Which warm waters boosted Hurricane Harvey?

by Mary Caperton Morton
Tuesday, May 1, 2018

Harvey rapidly intensified from a tropical storm to a Category 4 hurricane as it moved across the Gulf of Mexico. Warmer colors indicate higher ocean temperatures in the Gulf, and higher wind speeds on the storm track. Credit: K. Cantner, AGI , with data from UODL and Potter et al.
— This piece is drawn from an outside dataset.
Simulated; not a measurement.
{"formula": "Ba3ZrF10", "space_group": "Cmcm", "property": "electronic permittivity and Born charges", "method": {"name": "HSE06 perturbation theory, with the ions held, on the structure from r²SCAN", "program": "dft", "known_error": "In our tests of HSE06 on 19 crystals without moments, the electronic permittivity was typically 2% from the measured one, and at worst 35% too low."}, "notes": ["The indices and the reflectance, at normal incidence, hold well below the gap and above the vibrations, and the polarisability is by Clausius and Mossotti's relation. A single permittivity is a mean over directions, and the single index and the reflectance follow from the mean electronic permittivity. The principal indices are listed lowest first, and the birefringence is their spread.", "Tensors have x along a and y in the plane of a and b, and a Born tensor is that of the atom at its site's listed position, with a row for each direction of the field. An element's sites are numbered in the structure's order.", "The structure's stability wasn't tested in HSE06.", "The remaining notes are on the crystal's structure and ground state.", "The gap of a halide in r²SCAN is typically 25 to 35% too narrow, by our tests."], "values": {"electronic_permittivity": 2.37, "refractive_index": 1.54, "principal_refractive_indices": [1.524, 1.543, 1.55], "birefringence": 0.026, "reflectance_below_the_gap": 0.045, "electronic_polarisability_Å3_per_formula_unit": 16.7, "electronic_permittivity_tensor": [[2.38, 0, 0], [0, 2.32, 0], [0, 0, 2.4]], "born_charges_e": [{"site": "Ba1", "mean": 2.66, "tensor": [[2.53, 0, 0], [0, 2.66, 0], [0, 0, 2.8]]}, {"site": "Ba2", "mean": 2.68, "tensor": [[2.85, -0.05, 0], [0.09, 2.55, 0], [0, 0, 2.63]]}, {"site": "Zr", "mean": 4.56, "tensor": [[4.5, 0, 0], [0, 4.23, 0], [0, 0, 4.94]]}, {"site": "F1", "mean": -1.33, "tensor": [[-1.38, 0, 0], [0, -1.3, -0.06], [0, -0.04, -1.31]]}, {"site": "F2", "mean": -1.23, "tensor": [[-1.15, 0, 0], [0, -0.89, -0.36], [0, -0.42, -1.65]]}, {"site": "F3", "mean": -1.22, "tensor": [[-1.41, 0.49, 0], [0.51, -1.27, 0], [0, 0, -0.99]]}, {"site": "F4", "mean": -1.25, "tensor": [[-1.21, 0.26, 0.14], [0.25, -1.26, -0.26], [0.15, -0.24, -1.27]]}]}, "structure": {"cell": {"a": 10.989, "b": 13.303, "c": 6.093}, "sites": [["Ba", "4c", 0, 0.1116, 0.25], ["Ba", "8g", 0.2139, 0.3882, 0.25], ["Zr", "4c", 0, 0.6795, 0.25], ["F", "8e", 0.1386, 0, 0], ["F", "8f", 0, 0.3979, 0.0404], ["F", "8g", 0.1628, 0.5955, 0.25], ["F", "16h", 0.1171, 0.2313, 0.5399]], "relaxed_in": "r²SCAN", "starting_structure": "a calculated one from the Materials Project"}, "ground_state": {"method": "r²SCAN", "program": "dft", "energy_above_hull_meV_per_atom": 3, "magnetic_order": "none"}, "run_times": {"this_property": ["HSE06 single point (28 atoms, 8 k-points): 26 s on 16 vCPUs (Intel Xeon).", "HSE06 DFPT permittivity and Born charges with their ground state (28 atoms, 8 k-points, further k-points of its own for the field's response): 3.2 min on 16 vCPUs (Intel Xeon).", "Together these used 58 vCPU-minutes."]}}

Last August, Hurricane Harvey walloped Texas, dropping more than 100 centimeters of rain on Houston and nearby areas, and causing more than $125 billion in damage. But almost nobody saw it coming. In the days before Harvey made landfall 60 kilometers east of Corpus Christi, the tropical storm barely registered as a threat, but within 30 hours it escalated from a tropical storm into a Category 4 hurricane. Using data collected before and during the storm, scientists are piecing together how Harvey became so ferocious so fast, an effort that could help scientists better predict which future storms might have similarly rapid intensifications.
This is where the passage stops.